▸ WHAT YOU HAVE TO DO
Scan the records beneath this line for the line holding "According to r2SCAN, Y₇Co₂S₂" and the line holding "Cd8S2Te3Se3 (space group", then transcribe exactly those two and all lines between.

[Dataset entries]
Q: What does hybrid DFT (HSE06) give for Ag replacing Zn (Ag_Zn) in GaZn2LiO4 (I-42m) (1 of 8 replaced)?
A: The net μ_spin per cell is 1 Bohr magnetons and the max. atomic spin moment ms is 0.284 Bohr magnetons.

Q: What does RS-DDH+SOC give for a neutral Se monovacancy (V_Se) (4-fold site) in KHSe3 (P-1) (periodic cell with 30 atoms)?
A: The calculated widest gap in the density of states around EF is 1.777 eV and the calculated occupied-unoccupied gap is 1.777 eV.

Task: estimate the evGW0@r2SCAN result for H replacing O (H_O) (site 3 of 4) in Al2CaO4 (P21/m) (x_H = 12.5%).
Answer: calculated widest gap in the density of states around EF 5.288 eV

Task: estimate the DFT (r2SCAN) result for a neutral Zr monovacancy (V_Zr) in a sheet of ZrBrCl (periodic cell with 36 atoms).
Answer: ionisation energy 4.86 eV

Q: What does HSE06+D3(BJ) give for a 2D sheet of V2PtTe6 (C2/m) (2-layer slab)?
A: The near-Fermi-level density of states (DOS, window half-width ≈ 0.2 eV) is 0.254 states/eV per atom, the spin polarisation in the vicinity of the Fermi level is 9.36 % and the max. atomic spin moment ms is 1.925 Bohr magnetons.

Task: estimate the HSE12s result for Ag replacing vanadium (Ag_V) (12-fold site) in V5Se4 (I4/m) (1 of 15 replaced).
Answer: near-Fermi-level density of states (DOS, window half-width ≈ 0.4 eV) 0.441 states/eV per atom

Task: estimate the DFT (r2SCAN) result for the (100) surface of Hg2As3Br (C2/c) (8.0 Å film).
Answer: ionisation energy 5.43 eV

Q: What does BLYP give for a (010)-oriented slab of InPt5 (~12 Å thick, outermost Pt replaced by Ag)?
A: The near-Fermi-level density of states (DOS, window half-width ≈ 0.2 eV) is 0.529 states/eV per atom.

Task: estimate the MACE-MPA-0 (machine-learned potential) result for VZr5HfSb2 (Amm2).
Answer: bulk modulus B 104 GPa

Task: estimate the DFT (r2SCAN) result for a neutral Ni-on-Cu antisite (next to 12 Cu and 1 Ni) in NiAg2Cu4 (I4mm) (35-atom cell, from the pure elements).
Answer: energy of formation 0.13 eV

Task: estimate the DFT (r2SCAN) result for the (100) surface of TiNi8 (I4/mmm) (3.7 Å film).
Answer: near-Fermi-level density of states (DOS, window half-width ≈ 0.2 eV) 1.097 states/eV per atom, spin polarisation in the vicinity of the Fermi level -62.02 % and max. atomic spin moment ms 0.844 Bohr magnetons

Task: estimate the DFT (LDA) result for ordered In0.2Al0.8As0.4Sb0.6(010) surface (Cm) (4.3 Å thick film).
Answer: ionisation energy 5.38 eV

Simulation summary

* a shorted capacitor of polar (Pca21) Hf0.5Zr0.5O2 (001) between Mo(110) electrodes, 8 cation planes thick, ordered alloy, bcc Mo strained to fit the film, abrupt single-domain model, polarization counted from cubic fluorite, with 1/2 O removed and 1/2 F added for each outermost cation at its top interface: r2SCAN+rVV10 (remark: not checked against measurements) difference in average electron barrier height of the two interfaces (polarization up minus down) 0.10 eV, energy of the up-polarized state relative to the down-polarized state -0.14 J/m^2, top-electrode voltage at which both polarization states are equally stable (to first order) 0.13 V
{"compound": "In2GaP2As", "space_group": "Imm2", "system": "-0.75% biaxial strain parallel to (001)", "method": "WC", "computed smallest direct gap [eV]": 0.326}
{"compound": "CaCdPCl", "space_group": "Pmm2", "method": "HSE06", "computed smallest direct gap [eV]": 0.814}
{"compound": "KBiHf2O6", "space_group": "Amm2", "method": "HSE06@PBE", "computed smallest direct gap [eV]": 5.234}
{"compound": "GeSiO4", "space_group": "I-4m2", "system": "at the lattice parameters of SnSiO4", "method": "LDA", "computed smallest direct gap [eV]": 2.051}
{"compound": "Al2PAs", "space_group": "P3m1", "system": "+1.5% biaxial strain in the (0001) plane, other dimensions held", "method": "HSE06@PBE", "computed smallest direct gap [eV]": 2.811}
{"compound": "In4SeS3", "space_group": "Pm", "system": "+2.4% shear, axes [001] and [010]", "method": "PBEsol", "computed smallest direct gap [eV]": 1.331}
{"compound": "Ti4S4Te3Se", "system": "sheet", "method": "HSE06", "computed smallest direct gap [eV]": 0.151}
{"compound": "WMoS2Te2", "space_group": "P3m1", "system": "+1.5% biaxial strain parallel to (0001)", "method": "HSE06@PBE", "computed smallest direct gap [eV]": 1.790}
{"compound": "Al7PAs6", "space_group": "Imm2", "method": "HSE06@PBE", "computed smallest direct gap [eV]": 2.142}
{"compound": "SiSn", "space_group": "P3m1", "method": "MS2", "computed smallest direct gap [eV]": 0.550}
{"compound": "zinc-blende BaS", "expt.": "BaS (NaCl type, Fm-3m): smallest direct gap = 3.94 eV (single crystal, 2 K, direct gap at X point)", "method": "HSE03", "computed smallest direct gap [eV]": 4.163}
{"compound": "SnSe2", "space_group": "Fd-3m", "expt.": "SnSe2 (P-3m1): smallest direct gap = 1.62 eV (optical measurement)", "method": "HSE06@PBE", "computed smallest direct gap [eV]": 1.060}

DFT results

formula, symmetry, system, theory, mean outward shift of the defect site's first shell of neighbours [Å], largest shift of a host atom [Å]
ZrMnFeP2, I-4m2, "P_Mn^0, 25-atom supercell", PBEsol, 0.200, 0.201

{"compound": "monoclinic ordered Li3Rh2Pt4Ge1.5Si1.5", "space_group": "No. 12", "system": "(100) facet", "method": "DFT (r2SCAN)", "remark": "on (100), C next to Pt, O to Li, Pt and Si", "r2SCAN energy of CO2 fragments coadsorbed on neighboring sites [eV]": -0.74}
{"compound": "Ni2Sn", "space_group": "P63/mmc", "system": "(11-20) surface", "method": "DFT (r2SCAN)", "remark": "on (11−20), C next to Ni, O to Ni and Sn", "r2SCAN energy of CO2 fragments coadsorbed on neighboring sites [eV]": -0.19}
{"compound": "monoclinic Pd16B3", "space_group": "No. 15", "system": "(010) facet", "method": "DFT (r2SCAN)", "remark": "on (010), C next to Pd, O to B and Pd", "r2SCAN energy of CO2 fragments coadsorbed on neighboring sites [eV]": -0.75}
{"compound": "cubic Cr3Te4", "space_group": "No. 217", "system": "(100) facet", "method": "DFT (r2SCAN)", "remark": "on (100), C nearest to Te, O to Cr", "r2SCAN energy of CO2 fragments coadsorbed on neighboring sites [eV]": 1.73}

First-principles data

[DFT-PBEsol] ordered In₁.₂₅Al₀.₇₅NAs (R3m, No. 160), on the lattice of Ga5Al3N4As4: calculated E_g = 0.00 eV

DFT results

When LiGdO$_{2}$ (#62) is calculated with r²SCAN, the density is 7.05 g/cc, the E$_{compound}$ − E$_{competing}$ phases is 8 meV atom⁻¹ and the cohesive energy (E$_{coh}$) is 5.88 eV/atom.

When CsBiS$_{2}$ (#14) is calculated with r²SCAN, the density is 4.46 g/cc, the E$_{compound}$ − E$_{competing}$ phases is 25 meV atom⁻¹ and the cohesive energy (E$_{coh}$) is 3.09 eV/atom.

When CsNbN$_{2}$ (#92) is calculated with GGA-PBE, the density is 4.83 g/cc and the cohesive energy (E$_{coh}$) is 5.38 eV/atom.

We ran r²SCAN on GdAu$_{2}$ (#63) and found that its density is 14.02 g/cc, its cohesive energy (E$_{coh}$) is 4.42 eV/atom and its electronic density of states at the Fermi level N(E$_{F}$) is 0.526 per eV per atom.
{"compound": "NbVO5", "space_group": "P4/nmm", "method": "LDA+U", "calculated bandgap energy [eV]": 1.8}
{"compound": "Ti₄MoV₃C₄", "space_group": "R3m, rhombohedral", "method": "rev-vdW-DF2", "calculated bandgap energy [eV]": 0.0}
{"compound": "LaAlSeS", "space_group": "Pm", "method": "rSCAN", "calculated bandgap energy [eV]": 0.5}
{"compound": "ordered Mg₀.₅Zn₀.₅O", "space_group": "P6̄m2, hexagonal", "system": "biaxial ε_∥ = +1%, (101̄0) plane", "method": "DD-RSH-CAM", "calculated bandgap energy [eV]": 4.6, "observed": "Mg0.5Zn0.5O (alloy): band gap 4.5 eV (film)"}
---
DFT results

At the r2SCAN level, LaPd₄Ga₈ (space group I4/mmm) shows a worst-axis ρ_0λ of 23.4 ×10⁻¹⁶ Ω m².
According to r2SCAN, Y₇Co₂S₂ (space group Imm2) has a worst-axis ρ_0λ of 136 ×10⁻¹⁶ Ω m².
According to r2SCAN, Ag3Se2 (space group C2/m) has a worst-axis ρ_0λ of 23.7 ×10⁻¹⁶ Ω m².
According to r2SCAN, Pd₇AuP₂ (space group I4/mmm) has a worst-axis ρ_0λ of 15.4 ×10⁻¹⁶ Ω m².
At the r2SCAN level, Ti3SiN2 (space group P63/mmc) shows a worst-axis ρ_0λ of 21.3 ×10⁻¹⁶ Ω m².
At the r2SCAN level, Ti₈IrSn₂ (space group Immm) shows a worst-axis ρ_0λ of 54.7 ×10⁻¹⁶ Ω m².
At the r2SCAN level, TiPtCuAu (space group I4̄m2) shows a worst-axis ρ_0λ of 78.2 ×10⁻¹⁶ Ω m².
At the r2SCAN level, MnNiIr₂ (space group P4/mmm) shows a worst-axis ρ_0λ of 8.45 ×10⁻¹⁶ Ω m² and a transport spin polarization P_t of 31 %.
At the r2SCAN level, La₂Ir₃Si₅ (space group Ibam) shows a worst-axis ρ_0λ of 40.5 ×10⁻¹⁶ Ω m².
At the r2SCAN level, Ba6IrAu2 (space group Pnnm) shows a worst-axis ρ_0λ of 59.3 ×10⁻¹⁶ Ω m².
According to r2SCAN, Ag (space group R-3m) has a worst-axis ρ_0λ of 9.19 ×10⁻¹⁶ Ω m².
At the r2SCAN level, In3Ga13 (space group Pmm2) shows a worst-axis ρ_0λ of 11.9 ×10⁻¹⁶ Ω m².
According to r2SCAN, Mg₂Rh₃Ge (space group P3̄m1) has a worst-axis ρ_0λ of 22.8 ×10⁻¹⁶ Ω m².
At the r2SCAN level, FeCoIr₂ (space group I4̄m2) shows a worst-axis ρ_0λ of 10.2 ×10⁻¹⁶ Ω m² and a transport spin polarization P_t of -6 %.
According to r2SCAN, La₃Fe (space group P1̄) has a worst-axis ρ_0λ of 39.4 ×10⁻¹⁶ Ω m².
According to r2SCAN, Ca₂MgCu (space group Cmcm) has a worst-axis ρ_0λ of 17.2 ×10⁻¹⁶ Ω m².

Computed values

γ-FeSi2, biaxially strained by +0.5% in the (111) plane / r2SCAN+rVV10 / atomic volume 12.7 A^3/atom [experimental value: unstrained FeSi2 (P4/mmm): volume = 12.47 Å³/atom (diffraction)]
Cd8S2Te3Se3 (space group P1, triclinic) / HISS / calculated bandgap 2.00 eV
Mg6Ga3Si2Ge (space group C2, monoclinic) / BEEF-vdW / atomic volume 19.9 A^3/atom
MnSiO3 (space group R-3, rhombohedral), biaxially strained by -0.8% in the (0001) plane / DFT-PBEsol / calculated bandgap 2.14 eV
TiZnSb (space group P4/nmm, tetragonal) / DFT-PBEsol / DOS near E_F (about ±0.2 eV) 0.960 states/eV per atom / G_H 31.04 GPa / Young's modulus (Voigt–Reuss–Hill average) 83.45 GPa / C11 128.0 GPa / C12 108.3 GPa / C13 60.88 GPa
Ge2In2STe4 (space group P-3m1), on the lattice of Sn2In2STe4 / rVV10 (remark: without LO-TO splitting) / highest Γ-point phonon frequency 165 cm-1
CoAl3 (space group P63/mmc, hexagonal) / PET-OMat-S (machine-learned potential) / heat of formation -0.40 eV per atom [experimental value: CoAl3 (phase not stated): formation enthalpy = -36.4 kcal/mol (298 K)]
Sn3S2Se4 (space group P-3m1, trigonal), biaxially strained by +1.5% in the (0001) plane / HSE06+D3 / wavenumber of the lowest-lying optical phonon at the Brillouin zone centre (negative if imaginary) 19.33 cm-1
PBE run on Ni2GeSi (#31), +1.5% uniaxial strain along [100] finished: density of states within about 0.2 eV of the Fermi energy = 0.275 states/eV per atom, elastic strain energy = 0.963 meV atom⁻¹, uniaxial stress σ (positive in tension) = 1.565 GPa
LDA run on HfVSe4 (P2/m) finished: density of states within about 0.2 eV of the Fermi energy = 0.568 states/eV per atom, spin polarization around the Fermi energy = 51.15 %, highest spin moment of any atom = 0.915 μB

▸ SOLUTION FOR THIS EXERCISE
According to r2SCAN, Y₇Co₂S₂ (space group Imm2) has a worst-axis ρ_0λ of 136 ×10⁻¹⁶ Ω m².
According to r2SCAN, Ag3Se2 (space group C2/m) has a worst-axis ρ_0λ of 23.7 ×10⁻¹⁶ Ω m².
According to r2SCAN, Pd₇AuP₂ (space group I4/mmm) has a worst-axis ρ_0λ of 15.4 ×10⁻¹⁶ Ω m².
At the r2SCAN level, Ti3SiN2 (space group P63/mmc) shows a worst-axis ρ_0λ of 21.3 ×10⁻¹⁶ Ω m².
At the r2SCAN level, Ti₈IrSn₂ (space group Immm) shows a worst-axis ρ_0λ of 54.7 ×10⁻¹⁶ Ω m².
At the r2SCAN level, TiPtCuAu (space group I4̄m2) shows a worst-axis ρ_0λ of 78.2 ×10⁻¹⁶ Ω m².
At the r2SCAN level, MnNiIr₂ (space group P4/mmm) shows a worst-axis ρ_0λ of 8.45 ×10⁻¹⁶ Ω m² and a transport spin polarization P_t of 31 %.
At the r2SCAN level, La₂Ir₃Si₅ (space group Ibam) shows a worst-axis ρ_0λ of 40.5 ×10⁻¹⁶ Ω m².
At the r2SCAN level, Ba6IrAu2 (space group Pnnm) shows a worst-axis ρ_0λ of 59.3 ×10⁻¹⁶ Ω m².
According to r2SCAN, Ag (space group R-3m) has a worst-axis ρ_0λ of 9.19 ×10⁻¹⁶ Ω m².
At the r2SCAN level, In3Ga13 (space group Pmm2) shows a worst-axis ρ_0λ of 11.9 ×10⁻¹⁶ Ω m².
According to r2SCAN, Mg₂Rh₃Ge (space group P3̄m1) has a worst-axis ρ_0λ of 22.8 ×10⁻¹⁶ Ω m².
At the r2SCAN level, FeCoIr₂ (space group I4̄m2) shows a worst-axis ρ_0λ of 10.2 ×10⁻¹⁶ Ω m² and a transport spin polarization P_t of -6 %.
According to r2SCAN, La₃Fe (space group P1̄) has a worst-axis ρ_0λ of 39.4 ×10⁻¹⁶ Ω m².
According to r2SCAN, Ca₂MgCu (space group Cmcm) has a worst-axis ρ_0λ of 17.2 ×10⁻¹⁶ Ω m².

Computed values

γ-FeSi2, biaxially strained by +0.5% in the (111) plane / r2SCAN+rVV10 / atomic volume 12.7 A^3/atom [experimental value: unstrained FeSi2 (P4/mmm): volume = 12.47 Å³/atom (diffraction)]
Cd8S2Te3Se3 (space group P1, triclinic) / HISS / calculated bandgap 2.00 eV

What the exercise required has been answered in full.